Sweet Corn

A well-defined species-group, characterized by horny, more or less crinkled, wrinkled or shriveled kernel, having a semi-transparent or trans lucent appearance. Sturtevant in 1899 lists 61 distinct varieties. He gives the first variety of sweet corn recorded in American cultivation as being introduced into the region about Plymouth, Mass., from the Indians of the Susquehanna in 1779. Schenck, in 1854, knew two varieties. It appears, therefore, that the distribution of sweet corn into cultivation made little progress prior to the last half of the nineteenth century, green field corn having largely occupied its place prior to that period. Sweet corn is preeminently a garden vegetable, although the large kinds are sometimes grown for silage or stover. As a garden vegetable, it is used when it has reached the "roasting ear" stage, the kernel then being well filled and plump but soft, and "in the milk.” The kernel is the only part used for human food. When sweet corn is used as a fresh vegetable it is often cooked and served on the cob. In preparing it for canning or drying, it is always cut from the cob. Dried sweet corn, though never an article of commerce, was formerly much used, especially by the rural population. It is gradually being abandoned for canned corn, for other cereal preparations, or for other vegetables. It is practically unknown as human food outside North America. Canned sweet corn has come to be an important article of domestic commerce in the United States and Canada. A considerable amount goes to Alaska, but at the present time very little is exported. The American Grocer states that the annual corn pack for the United States and Canada for the year 1898 was 4,398,563 cases, each containing 2 dozen 2-pound tins. New York leads with the production of 1,410,569 cases. Maine, Illinois and Iowa follow in rank in the order named. These four states now pack 80 per cent of the corn which is canned in the United States and Canada. While these figures are not strictly accurate, they are the best obtainable, and give a general idea of the extent and distribution of this industry. No better canned

corn is put on the market than that produced in Maine, where it is largely grown in localities having a season too short to mature the seed. As a rule, sweet corn is grown for the canneries under contract. The canning company supplies the seed, guaranteeing it to be good and true to name. The farmer agrees to grow a certain number of acres and deliver the whole crop to the cannery at a stipulated price. The price now paid in western New York is about $10 per ton of good ears, after deducting the average percentage of husks and rejected ears. Three tons per acre of good ears is considered a good field. The ears are snapped from the stalks with the husks on and hauled in deep wagon boxes to the canneries.

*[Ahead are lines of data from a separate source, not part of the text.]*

DFT results

As2SSe2 (P-1, triclinic) | rVV10 | cell parameter a: 3.526 angstrom | cell parameter along the b axis: 8.774 angstrom | unit-cell parameter c: 9.429 angstrom
Zr2FePtSb2 (I-42d, tetragonal), Ru(Fe), 1 in 4 | DFT-r2SCAN | cell parameter a: 6.278 angstrom | unit-cell parameter c: 12.46 angstrom | mean dopant–neighbour distance over the 8 closest atoms: 2.711 angstrom | change in average atomic volume: 1.320 %
W2MoGe3Si3 (Fmm2, orthorhombic), Ga(Si) (next to 1 Ge, 4 Mo, 4 Si and 1 W), 1 in 12 | DFT-r2SCAN | cell parameter a: 4.619 angstrom | cell parameter along the b axis: 4.618 angstrom | unit-cell parameter c: 24.11 angstrom | mean dopant–neighbour distance over the 10 closest atoms: 2.661 angstrom | change in average atomic volume: 0.445 %
stannite Cu2CdSnSe4, Pd(Cu), 1 in 8 | DFT-r2SCAN | cell parameter a: 5.844 angstrom | unit-cell parameter c: 11.59 angstrom | mean dopant–neighbour distance over the 4 closest atoms: 2.501 angstrom | change in average atomic volume: 0.771 %
Cd7ZnS2Se6 (Pm, monoclinic), Te(S) (next to 3 Cd and 1 Zn), 1 in 4 | DFT-r2SCAN | cell parameter a: 7.424 angstrom | cell parameter along the b axis: 4.272 angstrom | unit-cell parameter c: 14.20 angstrom | mean dopant–neighbour distance over the 4 closest atoms: 2.730 angstrom | change in average atomic volume: 2.249 %
TaNiTe2 (Pmna, orthorhombic) | r2SCAN+rVV10 | cell parameter a: 7.893 angstrom | cell parameter along the b axis: 7.369 angstrom | unit-cell parameter c: 6.236 angstrom
chalcopyrite CdGeAs2 | DFT-r2SCAN | cell parameter a: 5.981 angstrom | unit-cell parameter c: 11.30 angstrom; vs measured: a = 5.943, c = 11.217 Å (chalcopyrite, 298 K)
NiTeO2 (R-3m, rhombohedral) | DFT-r2SCAN | cell parameter a: 3.146 angstrom | unit-cell parameter c: 18.49 angstrom
L21 CeCu2In, Ag(Cu), 1 in 16 | DFT-PBEsol | cell parameter a: 6.660 angstrom | mean dopant–neighbour distance over the 8 closest atoms: 2.943 angstrom | change in average atomic volume: 1.179 %
BaAgTeF (P4/nmm, tetragonal) | DFT-r2SCAN | cell parameter a: 4.546 angstrom | unit-cell parameter c: 9.707 angstrom
K2SiH6 (Fm-3m, cubic) | DFT-HSE06 | cell parameter a: 7.810 angstrom; vs measured: a = 7.843 Å (powder X-ray diffraction)
Ba2Ag2AsSb (P-6m2, hexagonal) | DFT-r2SCAN | cell parameter a: 4.755 angstrom | unit-cell parameter c: 9.154 angstrom
Ca4SeTe3 (Cmmm) | DFT-r2SCAN | cell parameter a: 8.877 angstrom | cell parameter along the b axis: 12.54 angstrom | unit-cell parameter c: 4.433 angstrom
C3NH5Br, free-standing 2D crystal | DFT-r2SCAN | cell parameter a: 5.541 angstrom | cell parameter along the b axis: 9.009 angstrom | distance between the outermost atomic planes: 3.886 angstrom
Sr2Al3Sn (R-3m, rhombohedral), Na(Sr), 1 in 8 | DFT-r2SCAN | cell parameter a: 5.779 angstrom | unit-cell parameter c: 15.21 angstrom | mean dopant–neighbour distance over the 16 closest atoms: 3.500 angstrom | change in average atomic volume: -1.136 %
MgIr4Zn2Ga (P4/mmm, tetragonal), Pb(Ga), 1 in 4 | DFT-r2SCAN | cell parameter a: 4.310 angstrom | unit-cell parameter c: 6.089 angstrom | mean dopant–neighbour distance over the 8 closest atoms: 2.697 angstrom | change in average atomic volume: 2.196 %
HfPdSi (P-62m, hexagonal) | DFT-r2SCAN | cell parameter a: 6.588 angstrom | unit-cell parameter c: 3.855 angstrom | crystal density: 10.76 g/cm3 | average distance from each atom to its closest neighbor: 2.580 angstrom | shortest interatomic distance: 2.492 angstrom
SrCa2O3 (P-3m1, trigonal), Y(Ca), 1 in 8 | DFT-r2SCAN | cell parameter a: 3.471 angstrom | unit-cell parameter c: 8.570 angstrom | mean dopant–neighbour distance over the 6 closest atoms: 2.344 angstrom | change in average atomic volume: -0.549 %
TaRh2Al (P4/mmm, tetragonal) | DFT-r2SCAN | cell parameter a: 2.885 angstrom | unit-cell parameter c: 6.920 angstrom | crystal density: 11.93 g/cm3 | average distance from each atom to its closest neighbor: 2.624 angstrom | shortest interatomic distance: 2.571 angstrom
ZrAu2Al (Fm-3m, cubic) | DFT-r2SCAN | cell parameter a: 6.610 angstrom
Sn2OFBr (P1, triclinic) | DFT-PBEsol | cell parameter a: 8.005 angstrom | cell parameter along the b axis: 8.841 angstrom | unit-cell parameter c: 8.844 angstrom
Ba4Cu3Zn (Pmm2) | DFT-PBEsol | cell parameter a: 4.504 angstrom | cell parameter along the b axis: 4.450 angstrom | unit-cell parameter c: 12.84 angstrom | crystal density: 5.196 g/cm3 | average distance from each atom to its closest neighbor: 2.895 angstrom | mean separation ⟨d⟩ between copper and its 2 closest neighbors: 2.523 angstrom
Sc2TiSnN (P4/mmm, tetragonal), P(N), 1 in 6 | DFT-r2SCAN | cell parameter a: 4.558 angstrom | unit-cell parameter c: 4.189 angstrom | mean dopant–neighbour distance over the 6 closest atoms: 2.384 angstrom | change in average atomic volume: 4.634 %
W3Mo5 (Im-3m, cubic) | DFT-r2SCAN | cell parameter a: 6.316 angstrom
Ti5GaSi2 (I4/mcm, tetragonal) | DFT-r2SCAN | cell parameter a: 6.614 angstrom | unit-cell parameter c: 11.42 angstrom
BaSnBi2, (001) thin film, about 9 Å thick (on the ordered crystal's own axes) | DFT-PBEsol | cell parameter a: 4.827 angstrom | cell parameter along the b axis: 12.32 angstrom | average distance from each atom to its closest neighbor: 3.166 angstrom | distance between the outermost atomic planes: 7.771 angstrom
Al4Zr2C5 (R-3m, rhombohedral), La(Zr), 1 in 8 | DFT-r2SCAN | cell parameter a: 3.374 angstrom | unit-cell parameter c: 41.33 angstrom | mean dopant–neighbour distance over the 6 closest atoms: 2.514 angstrom | change in average atomic volume: 2.673 %
MgInVO4 (Imma, orthorhombic) | DFT-r2SCAN | cell parameter a: 6.040 angstrom | cell parameter along the b axis: 6.206 angstrom | unit-cell parameter c: 8.806 angstrom
Sr2SnO4 (P42/ncm, tetragonal), Se(O) (site 2 of 3), 1 in 16 | DFT-r2SCAN | cell parameter a: 6.048 angstrom | unit-cell parameter c: 12.24 angstrom | mean dopant–neighbour distance over the 2 closest atoms: 2.491 angstrom | change in average atomic volume: 7.428 %
K2BaTa3O9 (P-3m1) | DFT-r2SCAN | cell parameter a: 5.692 angstrom | unit-cell parameter c: 6.977 angstrom
Hf4SnC2As (P-6m2, hexagonal) | DFT-r2SCAN | cell parameter a: 3.381 angstrom | unit-cell parameter c: 13.36 angstrom
Sc3GeS2 (P-3m1), Ta substituting for Sc (next to 6 S), 8.33% Ta | DFT-r2SCAN | cell parameter a: 3.735 angstrom | unit-cell parameter c: 9.286 angstrom | change in average atomic volume: -1.175 %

The stalks, when preserved either as ensilage or as stover, make excellent fodder. The overripe and inferior ears, being unmarketable, are left on the stalks and materially increase their value as a food for stock. The stover keeps best in loose shocks. It is liable to heat or mold when closely packed in large stacks or trays. As a field crop, corn is grown most extensively on medium heavy loams. It luxuriates in rich, warm soils. The crop rotation should be planned so as to use the coarse manures with the corn, which is a gross feeder. On the more fertile lands of the central plain, nitrogenous manures may not always be used to advantage with corn, but in the eastern and southern states, where the soil has lost more of its original fertility, stable manure may often be used profitably with this crop at the rate of from 8 to 10 cords per acre, or possibly more.